● **Exercise instructions**
Under this line are the records; write out word for word the part that begins at the line containing "PBEsol (VASP) | 13×13×13 | not given" and ends at the line containing "One run is the wall time to compute the 4-atom", and no more.

● **Record excerpts**

Trigonal NbW2MoTe8 from first principles

The starting structure is that of WTe2 (P6_3/mmc), with 1/4 of the W replaced by Mo and 1/4 of the W replaced by Nb in one ordered arrangement.

Our DFT code relaxed the cell in r2SCAN+rVV10, with our DFT code's soft PAW datasets, plane waves to 500 eV, Gaussian smearing of 0.1 eV. That geometry also served for the hybrid HSE06 (our DFT code). A copy was also relaxed with rVV10 (our DFT code).

Computing times, on virtual CPUs of a shared AMD EPYC server
Method | k-points | One run
r2SCAN+rVV10 (our DFT code) | 10×10×1 | 94 s on 1 CPU
r2SCAN+rVV10 (VASP) | 10×10×1 | not given
rVV10 (our DFT code) | 10×10×1 | 49 s on 1 CPU
r2SCAN (our DFT code) | 10×10×1 | 57 s on 1 CPU
MS0 (VASP) | 10×10×1 | not given
HSE06 (our DFT code) | 10×10×1 | 74 s on 8 CPUs
One run is the wall time to compute the 12-atom cell from scratch, at fixed geometry with those k-points, plus any analysis of its bands, orbitals and charges, which differs between methods.

HSE06 tends to make a metal's bands too wide and its moments too large, so a GGA is often nearer to measurement. The density of states is a broadened average over interpolated bands, and can be 20% or more from the value at the Fermi level itself.

The crystal is trigonal, P3m1 (No. 156), with a = 3.575 Å, c = 28.266 Å. Its sites are Nb 1c (2/3, 1/3, 0.8747); Mo 1b (1/3, 2/3, 0.6249); Te 1b (1/3, 2/3, 0.4383), 1c (2/3, 1/3, 0.0621), 1c (2/3, 1/3, 0.1884), 1b (1/3, 2/3, 0.3120), 1b (1/3, 2/3, 0.9406), 1c (2/3, 1/3, 0.5618), 1c (2/3, 1/3, 0.6879), 1b (1/3, 2/3, 0.8088); W 1b (1/3, 2/3, 0.1252), 1c (2/3, 1/3, 0.3752).

Formation energy (eV/atom): r2SCAN+rVV10 gives −0.243, rVV10 gives −0.118
Volume per atom (Å³): r2SCAN+rVV10 gives 26.08, rVV10 gives 26.98
Bulk modulus (GPa): r2SCAN+rVV10 gives 39, rVV10 gives 39
Density of states within 0.4 eV of E_F (states/eV per atom): r2SCAN+rVV10 gives 0.30, HSE06 gives 0.24, rVV10 gives 0.35
Shear modulus (GPa): r2SCAN+rVV10 gives 29, rVV10 gives 25
Highest phonon at Γ (cm⁻¹): rVV10 gives 265

It has no band gap in r2SCAN+rVV10, and the states at the Fermi level are mainly Nb d and Te p. It has none in HSE06 either.

At 0 K, rVV10 finds no imaginary vibration at the zone centre.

Computed properties of AgCoAsCl (R3m)

This crystal was derived from AgNiPBr (R3m; itself made from AgCrSe2 by substitution) by replacing Br by Cl, then replacing P by As, then replacing Ni by Co.

Structure relaxed by PBEsol in the program VASP. Also run on that structure: r2SCAN (VASP). Relaxed separately: the machine-learned potential MACE-MPA-0 and PBE (GPAW).

Computing times, on virtual CPUs of a shared server
Method | k-points | One run
PBEsol (VASP) | 13×13×13 | not given
PBE (GPAW) | 13×13×13 | 3.5 min on 8 CPUs
r2SCAN (VASP) | 13×13×13 | not given
MACE-MPA-0 | n/a | under 1 s on 1 CPU
One run is the wall time to compute the 4-atom cell from scratch, at fixed geometry with those k-points, plus any analysis of its bands, orbitals and charges, which differs between methods.

A machine-learned potential finds that this structure, once disturbed, distorts and gains at least 27 meV per atom. The properties listed below are for a state with no moment on Co. In PBEsol, the conduction edge lies off the points of symmetry and was only roughly located, which at times puts the electron mass 10% or more off. In r2SCAN, the valence edge lies off the points of symmetry and was only roughly located, which at times puts the hole mass 10% or more off.

Property | PBEsol | MACE-MPA-0 | r2SCAN | PBE
Band gap (eV) | 0.47 | n/a | 0.85 | 0.50
Formation energy (eV/atom) | −0.150 | −0.144 | n/a | −0.130
Volume per atom (Å³) | 16.93 | 18.31 | n/a | 18.24
Harmonic-mean electron mass (m_e) | 0.522 | n/a | 0.503 | n/a
Harmonic-mean hole mass (m_e) | 4.09 | n/a | 3.28 | n/a

In PBEsol the gap is indirect; the valence edge is mainly Co d; the conduction edge is mainly Co d.

At 0 K, MACE-MPA-0 finds a vibration that is very soft or unstable.

The crystal is trigonal (R3m). Its primitive cell in POSCAR format:
AgCoAsCl
1.0
-3.2319 0 0
1.616 -2.7989 0
1.616 0.933 7.4852
As Co Cl Ag
1 1 1 1
Direct
0.4594 0.7297 0.1891
0.0133 0.0067 0.02
0.5355 0.2678 0.8032
0.6802 0.8401 0.5202

Co has 3 As at 2.25 and 3 Cl at 2.47 Å; Ag has 1 As at 2.48 and 3 Cl at 2.82 Å.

● **Answer to this exercise**
PBEsol (VASP) | 13×13×13 | not given
PBE (GPAW) | 13×13×13 | 3.5 min on 8 CPUs
r2SCAN (VASP) | 13×13×13 | not given
MACE-MPA-0 | n/a | under 1 s on 1 CPU
One run is the wall time to compute the 4-atom cell from scratch, at fixed geometry with those k-points, plus any analysis of its bands, orbitals and charges, which differs between methods.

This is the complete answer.